TASK DIRECTIONS: Locate each line in the records containing "differs". Copy it.

Stored data:
Computed properties of InAl3Ga3P4Sb3 (Cm)

InAl3Ga3P4Sb3 was modelled from InGa6As4Sb3 (Cm; itself made from GaAs by substitution) by replacing As by P, then replacing 50% of the Ga by Al in an ordered pattern.

Method
We optimised the atoms and lattice with plane-wave HSE06 in our DFT code, keeping the symmetry. For comparison we relaxed it with r2SCAN (our DFT code) and the machine-learned potential PET-OMat-S+D3(BJ).

Computing times, on virtual CPUs of a shared AMD EPYC server
Method | k-points | One run
HSE06 (our DFT code) | 5×5×2 | 2.9 min on 4 CPUs
r2SCAN (our DFT code) | 6×6×2 | 2.2 min on 1 CPU
r2SCAN+rVV10 (our DFT code) | 6×6×2 | 84 s on 1 CPU
TASK (VASP) | 6×6×2 | not given
DD-r2SCANH (VASP) | 4×4×1 | not given
PET-OMat-S+D3(BJ) | n/a | under 1 s on 1 CPU
One run is the wall time to compute the 14-atom cell from scratch, at fixed geometry with those k-points, plus any analysis of its bands, orbitals and charges, which differs between methods. One run of DD-r2SCANH (VASP) leaves out the run for its permittivity. Semilocal runs correct the energies, forces and stresses of HSE06 (our DFT code) for a coarse k-mesh, and a single run's time leaves them out.

Spin-orbit coupling is left out of the properties listed below, though the crystal holds Sb. The formation energy's elemental references include orthorhombic P. The HSE06 k-mesh is coarse, which can put its gap about 0.05 eV off.

Structure
The crystal is monoclinic (Cm). Its primitive cell in extended XYZ format, in Å:
14
Lattice="6.8437 -2.0498 0.0206 6.8437 2.0498 0.0206 -1.2072 0 12.2142" pbc="T T T"
Al 12.304 0 12.034
Al 3.955 0 1.884
Al 1.117 0 6.995
Ga 7.361 0 3.425
Ga 11.392 0 5.26
Ga 5.123 0 8.633
P 5.059 0 4.011
P 12.476 0 7.419
P 6.036 0 10.852
P 11.299 0 0.715
In 8.609 0 10.84
Sb 8.764 0 5.627
Sb 2.548 0 9.18
Sb 1.281 0 1.995

Stability
At 0 K, HSE06 finds no imaginary vibration at the zone centre.

Properties
Property | HSE06 | r2SCAN | PET-OMat-S+D3(BJ)
Band gap (eV) | 0.94 | 0.59 | n/a
Formation energy (eV/atom) | −0.379 | −0.378 | −0.230
Volume per atom (Å³) | 24.49 | 24.49 | 24.21
Bulk modulus (GPa) | n/a | n/a | 63

In HSE06 the gap is nearly direct. PBEsol in our DFT code disagrees on the band gap, giving 0.26 eV. LDA in the program GPAW disagrees on the band gap, giving 0.28 eV.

Orthorhombic HfGeTiO6 from first principles

This crystal was derived from HfZrTiO6 (Imm2; itself made from HfO2 by substitution) by replacing Zr by Ge.

The geometry is from r2SCAN (VASP, 520 eV cutoff) under symmetry constraints. Values from PBEsol (VASP) and the machine-learned potential MACE-MPA-0 follow a separate relaxation.

Computing times, on virtual CPUs of a shared Intel Xeon server
Method | k-points | One run
r2SCAN (VASP) | 9×9×9 | 3.7 min on 4 CPUs
PBEsol (VASP) | 9×9×9 | 2.1 min on 2 CPUs
r2SCAN+rVV10 (VASP) | 9×9×9 | 5.1 min on 2 CPUs
MACE-MPA-0 | n/a | under 1 s on 1 CPU
One run is the wall time to compute the 9-atom cell from scratch, at fixed geometry with those k-points, plus any analysis of its bands, orbitals and charges, which differs between methods.

A machine-learned potential finds that this structure, once disturbed, distorts and gains at least 342 meV per atom.

{"space_group": "Imm2 (No. 44)", "abc_angstrom": [3.53, 4.875, 10.111], "angles": [90, 90, 90], "sites": [["O", "4d", 0, 0.2519, 0.4927], ["O", "4d", 0, 0.2416, 0.1714], ["O", "4d", 0, 0.2587, 0.8386], ["Ti", "2a", 0, 0, 0.993], ["Ge", "2a", 0, 0, 0.3346], ["Hf", "2a", 0, 0, 0.6669]]}

Hf has 8 O at 2.15 to 2.17 Å; Ti has 8 O at 2.01 to 2.15 Å; Ge has 8 O at 2.02 to 2.12 Å.

At 0 K, MACE-MPA-0 finds it unstable, with imaginary vibration at the zone centre (down to 235i cm⁻¹).

Method | Band gap (eV) | Formation energy (eV/atom) | Volume per atom (Å³) | Harmonic-mean electron mass (m_e)
r2SCAN | 0.90 | −2.638 | 9.67 | 0.684
PBEsol | 0.41 | −2.514 | 9.63 | 0.593
MACE-MPA-0 | n/a | −2.587 | 9.83 | n/a

In r2SCAN the gap is indirect; the valence edge is mainly O p; the conduction edge is mainly Ti d and Ge s. Local-orbital PBEsol in the program CP2K has no result, as it relaxes the crystal to another structure.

Computed properties of Pt7Si4 (P-6m2)

Pt7Si4 was modelled from Ni7Si4 (P-6m2; itself made from Ni7Ge4 by substitution) by replacing Ni by Pt.

Method
VASP relaxed the cell in PBE, with PBE PAW potentials (Si, Pt), a 450 eV cutoff, Gaussian smearing of 0.1 eV. A copy was also relaxed with the machine-learned potential MACE-MPA-0 and rSCAN (VASP).

Computing times, on virtual CPUs of a shared server
Method | k-points | One run
PBE (VASP) | 9×9×3 | 1.9 min on 1 CPU
rSCAN (VASP) | 9×9×3 | 2.5 min on 4 CPUs
MACE-MPA-0 | n/a | under 1 s on 1 CPU
One run is the wall time to compute the 11-atom cell from scratch, at fixed geometry with those k-points, plus any analysis of its bands, orbitals and charges, which differs between methods.

The cell's proportions changed by 26% as it relaxed. A machine-learned potential finds that this structure, once disturbed, distorts and gains at least 147 meV per atom. The density of states is a broadened average over interpolated bands, and can be 20% or more from the value at the Fermi level itself.

Structure
data_Pt7Si4
_symmetry_space_group_name_H-M 'P-6m2'
_symmetry_Int_Tables_number 187
_cell_length_a 3.975
_cell_length_b 3.975
_cell_length_c 12.791
_cell_angle_alpha 90
_cell_angle_beta 90
_cell_angle_gamma 120
loop_
_atom_site_label
_atom_site_fract_x
_atom_site_fract_y
_atom_site_fract_z
Si1 0.3333 0.6667 0.2711
Si2 0 0 0
Si3 0 0 0.5
Pt1 0.6667 0.3333 0.3651
Pt2 0.6667 0.3333 0.1006
Pt3 0.3333 0.6667 0.5
Pt4 0 0 0.2284

Properties
Formation energy (eV/atom): PBE gives −0.413, MACE-MPA-0 gives −0.440, rSCAN gives −0.406
Volume per atom (Å³): PBE gives 15.91, MACE-MPA-0 gives 15.99, rSCAN gives 15.65
Density of states within 0.4 eV of E_F (states/eV per atom): PBE gives 0.40, rSCAN gives 0.36

It has no band gap in PBE.

Stability
At 0 K, MACE-MPA-0 finds it unstable, with imaginary vibration at the zone centre (down to 123i cm⁻¹).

HfTiSi2C4 (P3m1)

The starting structure is that of SiC (P6_3mc), with 1/4 of the Si replaced by Hf and 1/4 of the Si replaced by Ti in one ordered arrangement.

How was it computed?
VASP relaxed the cell in PBE, with PBE PAW potentials (C, Si, Ti_sv, Hf_pv), a 520 eV cutoff, Gaussian smearing of 0.02 eV. A copy was also relaxed with the machine-learned potential MACE-MPA-0+D3(BJ).

Computing times, on virtual CPUs of a shared server
Method | k-points | One run
PBE (VASP) | 9×9×2 | 51 s on 1 CPU
MACE-MPA-0+D3(BJ) | n/a | under 1 s on 1 CPU
One run is the wall time to compute the 8-atom cell from scratch, at fixed geometry with those k-points, plus any analysis of its bands, orbitals and charges, which differs between methods.

The formation energy's elemental references include diamond-cubic C. In PBE, the conduction edge lies off the points of symmetry and was only roughly located, which at times puts the electron mass 10% or more off.

What does the calculation predict?
Property | Method and value
Band gap (eV) | PBE gives 1.02
Formation energy (eV/atom) | PBE gives −0.081, MACE-MPA-0+D3(BJ) gives 0.011
Volume per atom (Å³) | PBE gives 12.53, MACE-MPA-0+D3(BJ) gives 12.30
Harmonic-mean electron mass (m_e) | PBE gives 0.593
Harmonic-mean hole mass (m_e) | PBE gives 1.82
Highest TO phonon at Γ (cm⁻¹) | PBE gives 801, MACE-MPA-0+D3(BJ) gives 705

In PBE the gap is indirect; the conduction edge is mainly Ti d and Hf d.

What is known of its stability?
At 0 K, PBE finds it unstable against strain.

Where are the atoms?
The crystal is trigonal (P3m1). Its primitive cell in extended XYZ format, in Å:
8
Lattice="3.2506 0 0 -1.6253 2.8151 0 0 0 10.952" pbc="T T T"
C 0 0 8.174
C 1.625 0.938 2.548
C 0 1.877 5.709
C 0 1.877 0.054
Si 0 1.877 7.611
Si 0 1.877 1.966
Ti 0 0 10.252
Hf 1.625 0.938 4.777

Hf has 4 C at 2.10 to 2.23 Å; Ti has 4 C at 2.02 to 2.08 Å; Si has 4 C at 1.90 to 1.96 Å.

ANSWER SPACE:
One run is the wall time to compute the 14-atom cell from scratch, at fixed geometry with those k-points, plus any analysis of its bands, orbitals and charges, which differs between methods. One run of DD-r2SCANH (VASP) leaves out the run for its permittivity. Semilocal runs correct the energies, forces and stresses of HSE06 (our DFT code) for a coarse k-mesh, and a single run's time leaves them out.
One run is the wall time to compute the 9-atom cell from scratch, at fixed geometry with those k-points, plus any analysis of its bands, orbitals and charges, which differs between methods.
One run is the wall time to compute the 11-atom cell from scratch, at fixed geometry with those k-points, plus any analysis of its bands, orbitals and charges, which differs between methods.
One run is the wall time to compute the 8-atom cell from scratch, at fixed geometry with those k-points, plus any analysis of its bands, orbitals and charges, which differs between methods.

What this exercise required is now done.